In 2014 she left triple j and launched her own record label, NVL Records in 2015.
Nina Las Vegas, born Nina Agzarian to an Armenian-Egyptian father and Australian mother, also co-founded non profit organisation Heaps Decent, aimed at offering music programs for underprivileged and Indigenous young people at schools and juvenile justice centres.
Jeannette Francis –SBS Journalist
As the only SBS journalist to have worked across all news and current affairs departments, current host of The Feed Jeannette Francis has experience in telling multicultural stories from Living Black, to Insight, and Dateline.
Francis cites Amy Schumer as her feminist role model, and says pay disparity and domestic violence are the most urgent issues facing Australian women.
Her advice to younger women?
"Penises are overrated."
Dr Bree Blakeman – Anthropologist
Anthropologist Dr Bree Blakeman's study of the culture and values in Indigenous communities has informed her feminist values, and she says she wants Australian feminism to expand its focus outside of capital cities.
"Any further exclusionary narrowing of Australian feminism, which is already very much dominated by white, largely middle-class, cisgender, heterosexual women, would be of great concern and a retrograde step for feminism in Australia," she said.
"While this exclusionary narrowing is surely partly the result of the media and their focus on individual voices who are, with few exceptions, white, middle-class, cis-hetero women, it is also a true reflection of the state of mainstream feminism in Australia today - which is far, far, far from intersectional.
"Intersectionality is challenging and messy, but it is essential if we want to move forward with a truly inclusive feminist movement here in Australia."
She says listening to others is key to moving forward, and feminist writers need to share the spotlight.
"I hope that those Australian feminists with a platform learn to pass the mic and listen rather than talking or writing ‘on behalf of’ others whose position or experience they do not share," she said.
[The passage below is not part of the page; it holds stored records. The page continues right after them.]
DFT results

Calculations on TaPtS$_4$ (space group P2/m) with PBE+D3(BJ) yield a formation energy of -0.7 eV/atom.

With DFT (LDA), we obtain for open-framework elemental silicon (Si24) a calculated lowest direct bandgap of 0.517 eV. Measurements on it find a smallest direct gap of 1.51 eV (single crystal, optical absorption).

With PBEsol+U, we obtain for a sheet of V2O5 (+1.5% biaxial strain in its plane) an ionisation energy of 8.7 eV.

With DFT-PBE, we obtain for NbVO$_5$ (space group Cm) (+4.5% shear strain between [010] and [100]) (remark: doubtful) a hole effective mass m$_h$* harmonically averaged over directions of 2.188 mₑ.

compound	space group	system	functional	calculated direct band gap [eV]	measured
LaLuO₃	P3m1, no. 156	-	hybrid DFT (HSE06)	6.000	LaLuO3 (Pnma): optical gap = 5.6 eV (at an unstated temperature, on a single crystal)
GaAlO₃	R32, no. 155	-	HSE06@PBE	5.578	GaAlO3 (alloy, R-3c): band gap = 6.45 eV (film, XPS energy-loss onset)
cubic BaF₂	-	-	PBE0@PBE	9.524	smallest direct gap = 11.0 eV (fluorite, single crystal, Γ15-Γ1 interband transition, above exciton peak, reflection spectra)
LaAlTa₂O₈	C2, no. 5	ε_biax = +1% in the (100) plane	DFT-PBE	3.545	-
rhombohedral CsGeCl₃	R3m, no. 160	ε_biax = -0.75% in the (0001) plane	HSE06@PBE	2.722	-
InAlN2	Pmn21	-	hybrid DFT (HSE06)	2.066	Al0.5In0.5N (alloy, wurtzite, P63mc): optical gap = 2.56 eV (film, sputtered on sapphire, degenerate n-type 10^20-10^21 cm-3, Burstein-Moss shifted)
monoclinic AlNbO₄	C2/m, no. 12	+2.4% [100] uniaxial strain	HSE06@PBE	5.838	-
6H-CdI₂	P3̄m1, no. 164	ε_biax = +3% in the (0001) plane	HSE06@PBE	3.026	CdI2 (P63mc): smallest direct gap = 3.8 eV (at an unstated temperature, by optical reflectivity, on a single crystal)
La₂ScInO₆	P4/mmm, no. 123	-	HSE03	3.921	-
BaSrHf2O6	P4/mmm	-	DFT (LDA)	3.772	-
half-Heusler ScNiBi	-	-	hybrid DFT (HSE06)	1.311	-
MgSnS2	-	sheet, +4% uniaxial strain along a shortest lattice vector	HSE06@PBE	2.420	-
GeSiO₄	P2₁, no. 4	ε_biax = +3% in the (001) plane	HSE06@PBE	6.222	-
rutile-type SiO₂	-	shear strain of +3.6% between the [001] and [100] directions	DFT-PBE	4.986	unstrained SiO2 (P42/mnm): optical gap = 8.75 eV (single crystal, 290 K, optical absorption threshold)
AlBNP	P3m1, no. 156	-	HSE06@PBE	2.128	-
K₂Ag₂SeTe	P4mm, no. 99	ε_biax = +1% in the (001) plane	hybrid DFT (HSE06)	1.272	-
Pb₈Se₇Te	C2/m, no. 12	ε_biax = +2% in the (100) plane	mBJ	0.793	-
Ge₃Si₃N₈	Pm, no. 6	-0.75% [010] uniaxial strain	DFT-PBEsol	3.339	-
In₃GaSe₄	P3m1, no. 156	-	GW (G0W0@PBE)	0.959	-
4H-SiC	-	ε_biax = +2% in the (0001) plane	GW (G0W0@PBE)	4.215	unstrained SiC (cubic, F-43m): smallest direct gap = 6.0 eV (300 K)
CaMgNCl	I4̄m2, no. 119	-	HSE06@PBE	2.588	-
Rb4ZrSe4	P-43m	+2% biaxial strain in the (110) plane, other dimensions held	HSE06@PBE	3.478	-
HfZrN₂O	Cm, no. 8	ε_biax = +1.5% in the (010) plane	HSE06@PBE	3.265	-
Ba₂YPaO₆	Fm3̄m, no. 225	-	hybrid DFT (HSE06)	5.597	-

{"compound": "IrCoGe4", "space_group": "P4/mmm, #123", "system": "platinum substituting for iridium, 1 of 4 replaced", "method": "r2SCAN+SOC", "remark": "doubtful: it includes the strain energy of another functional's geometry", "substitution energy E_sub [eV]": -0.39}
First-principles data

compound, space group, theory, atomic volume [Å³/atom], measured
BaHgSi, P63/mmc, r2SCAN, 29.4, -
SrS3 (strontium trisulfide), P4bm, r2SCAN, 22.8, -
ThBe2H3, P-3m1, r2SCAN, 9.8, -
PbTe (lead telluride), R-3m, r2SCAN+rVV10, 34.5, "PbTe (Fm-3m): volume = 33.36 Å³/atom (120 K, diffraction)"
CaAu2, P6/mmm, r2SCAN+rVV10, 22.0, CaAu2 (Imma): volume = 21.88 Å³/atom (diffraction)
LaCu3Al2, Cmmm, r2SCAN, 16.9, -
WMoTe4, P-6m2, rev-vdW-DF2, 25.4, -
SrGaAlO4, P21, r2SCAN, 14.1, -
LaOsH6, P-1, r2SCAN, 9.7, -
Ca3Be4Si4, I4/mmm, r2SCAN, 16.8, -
PbMo2O6, P4/mmm, PBEsol, 13.0, -
Na11Ni4Ga2Al, P-4m2, r2SCAN+rVV10, 27.4, -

DFT results

r2SCAN meta-GGA predicts that PtIr$_{7}$N$_{16}$ (P1) has a calculated bandgap energy of 0.00 eV.
HSEsol predicts that Cs$_{16}$Ag$_{8}$BiSc$_{7}$Br$_{48}$ (Fm-3m) has a calculated bandgap energy of 3.45 eV.
HSE06 hybrid DFT predicts that TbCuOS (P4/nmm) (remark: 4f levels left out) has a calculated bandgap energy of 2.73 eV.
HSE06 hybrid DFT gives In$_{2}$GeSe (I-42d) a calculated bandgap energy of 0.49 eV.
r2SCAN meta-GGA gives Co13Ir2 (P-1) a calculated bandgap energy of 0.00 eV.
r2SCAN+U+rVV10 gives LuCu6O8 (Fm-3m) a calculated bandgap energy of 0.22 eV.
r2SCAN+rVV10 predicts that Sc4GeN3 (P63/mmc) has a calculated bandgap energy of 0.00 eV.
r2SCANh gives Mg$_{3}$NiO$_{4}$ (Pm-3m) a calculated bandgap energy of 4.52 eV.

Compound	Space group	Case	Functional	Remark	Result
ZnGaInO₄	P2/m	fluorine at an interstitial site adjacent to tungsten substituting for indium (Fᵢ–W_In), Ga and Zn ordered in rows, charge +2, on the In site with 6 O at 2.17 to 2.23 Å	DFT (r2SCAN)	such values missed their lab check, which had only other elements	initial-state In 3d binding-energy shift from the perfect crystal (one atom 2.2 Å from the defect's centre) 1.16 eV; initial-state In 3d binding-energy shift from the perfect crystal (one atom 2.3 Å from the defect's centre) 1.05 eV; initial-state Zn 2p binding-energy shift from the perfect crystal (one atom 2.5 Å from the defect's centre) 0.52 eV; initial-state In 3d binding-energy shift from the perfect crystal (one atom 3.7 Å from the defect's centre) 1.02 eV
bixbyite In₂O₃	Ia3̄	silicon substituting for indium adjacent to germanium substituting for indium (SiIn–GeIn), charge +2, on the In site with 6 O at 2.13 to 2.23 Å	DFT (r2SCAN)	such values missed their lab check, which had only other elements	initial-state In 3d binding-energy shift from the perfect crystal (one atom 2.9 Å from the defect's centre) 1.03 eV; initial-state In 3d binding-energy shift from the perfect crystal (one atom 3.9 Å from the defect's centre) 0.69 eV; initial-state In 3d binding-energy shift from the perfect crystal (mean over 2 atoms 4.2 Å from the defect's centre) 0.92 eV; initial-state In 3d binding-energy shift from the perfect crystal (one atom 4.5 Å from the defect's centre) 0.54 eV; initial-state In 3d binding-energy shift from the perfect crystal (one atom 5.2 Å from the defect's centre) 0.30 eV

Calculated properties

Within rev-vdW-DF2, rhombohedral GeO₄Zn₃ [R3m] (under biaxial strain of +0.5% in the (0001) plane) is found to have an average volume per atom of 12.5 Å³ per atom.

TaNbCN [Pmm2] was studied in DFT (PBE), where its E_form equals -0.72 eV/atom.

Within DFT (LDA), trigonal AlGe₂SbTe₅ [P3m1] (pressurized to 1 GPa) is found to have an average volume per atom of 26.1 Å³ per atom.

rhombohedral Al₃GaS₆ [R3] was studied in DFT (PBE), where its wavenumber of the lowest-lying optical phonon at the Brillouin zone centre (negative if imaginary) equals 107.6 cm-1, its average ε∞ equals 8.031, its n_avg (long-wavelength limit, mean over directions) equals 2.834 and its birefringence n∥ − n⊥ relative to the optic axis equals 0.040.

tetragonal Au₂CRh₂S [P4mm] was studied in vdW-DF-cx, where its near-Fermi-level density of states (DOS, window half-width ≈ 0.2 eV) equals 0.391 states/eV per atom.

Within GW (G0W0 from PBE), tetragonal AlInP₂ [P4̄m2] ([001] axis strained uniaxially by -2%) is found to have a computed band gap of 2.28 eV. Experimentally, In0.5Al0.5P (zincblende random alloy, F-43m) has a smallest direct gap of 2.6 eV (film, low-temperature optical absorption).

Within hybrid DFT (HSE06), tetragonal GaN₂Sc [P4/mmm] (uniaxial strain ∥ [100]: -2.4%, transverse dimensions constant) is found to have a computed smallest direct gap of 1.498 eV.

Within MACE-MPA-0 (machine-learned potential), YGa5Al2O12 [R3] is found to have a K0 of 190 GPa.

Within DFT (PBEsol), monoclinic CdNb₂O₇Zn [C2] (remark: doubtful) is found to have a direction-averaged hole mass mh (harmonic mean) of 2.872 m₀.

rhombohedral yttrium monoaluminate [R3̄c] (R3̄c before relaxation) was studied in MACE-MPA-0 (machine-learned potential), where its average volume per atom equals 10.4 Å³ per atom. In the lab, YAlO3 (P63/mmc) shows a volume of 12.34 Å³/atom (diffraction).

orthorhombic CdGaInO₄ [Imma] (-2.25% biaxial strain in (100), no Poisson relaxation) was studied in DFT (LDA), where its electron effective mass m* equals 0.17 m₀.

Within optB86b-vdW, tetragonal CoCuTi₂ [P4/mmm] is found to have a near-Fermi-level density of states (DOS, window half-width ≈ 0.2 eV) of 1.341 states/eV per atom, a mean Fermi speed of 2.272 10⁵ m/s and a max. atomic spin moment ms of 0.000 μ_B.

Within HSE06@PBE, an isolated sheet of MoSe₆W₂ (at the lattice parameters of W₂MoS₆) is found to have a computed smallest direct gap of 2.277 eV.

Within PBE0, trigonal Al₃AsSb₂ [P3m1] (under biaxial strain of -1.5% in the (112̄0) plane) is found to have a computed band gap of 1.62 eV.

Within HSE06@PBE, an isolated sheet of BiS₃Sb (remark: doubtful) is found to have a valence band maximum below the vacuum level of 6.49 eV.

Within MACE-MPA-0 (machine-learned potential), NaCuCl2 [P3m1] is found to have an average volume per atom of 24.8 Å³ per atom.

Computed values

Compound, Symmetry, Theory, Result
K2TaNbO6, Cm, r2SCAN+rVV10, E_form -2.91 eV/atom
CaMgH, No. 129, PBEsol, phonon-limited resistivity along the most conductive direction at 300 K 15.82 μΩ-cm; resistivity anisotropy ρ_max/ρ_min 2.18; ρph(77 K) from Ziman's resistivity formula 3.44 μΩ-cm; temperature coefficient of resistivity (TCR) due to electron-phonon scattering at 300 K 0.37 % per K; Drude scattering time τ at 300 K 12.2 fs; unscreened plasma energy ħω_p calculated with the PBEsol functional 4.55 eV
Ca2Pd3Ga, R-3m, r²SCAN, E_form -0.81 eV/atom
Cs4BrF2, No. 166, "r2SCAN+rVV10, from the optical spectrum", intraband plasma frequency 1.50 eV
Sr2IrH5, No. 107, HSE06, calculated energy gap 1.21 eV
Y3Ni, Pnma, r²SCAN, net spin moment 0.18 Bohr magnetons per atom
AgZnP, F-43m, HSE06, net spin moment 0.00 Bohr magnetons per atom
BaRh2B2, I4/mmm, r²SCAN, current spin polarization (I_maj − I_min)/(I_maj + I_min) 0.0 %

"If you’re able-bodied then don’t write on behalf of people with disabilities, if you’re not Indigenous then don’t write or talk on behalf of Indigenous women."
Yassmin Abdel-Magied - Engineer and activist
As an engineer who just so happens to be a young Muslim woman who was born in Sudan, Yassmin Abdel-Magied has faced a lot of discrimination.
But she turned her journey through the white-male-dominated industry of mechanical engineering into one of inspiration for other young people, publishing a memoir Yassmin's Story: Who do you think I am?, which aims to dispel myths about Australian Muslims.
Abdel-Magied, who was awarded Young Queenslander of The Year in 2015, founded Youth Without Borders, an organisation dedicated to programs for young people in diverse communities.
Maggie Collins - Artist manager, music festival programmer
Music fans may be surprised that the manager behind one of the loudest rock bands in Australia, DZ Deathrays, is a woman with a fondness for puppies.
Maggie Collins, whose voice known by many Australians thanks to appearances as a presenter on triple j, manages some of the most popular acts in the male-dominated independent music industry, including the John Steele Singers and The Creases.
She is now the event programmer for BIGSOUND, Australia's largest music conference, and has a keen interest in women in music and promoting the development of more women in the management side of the industry.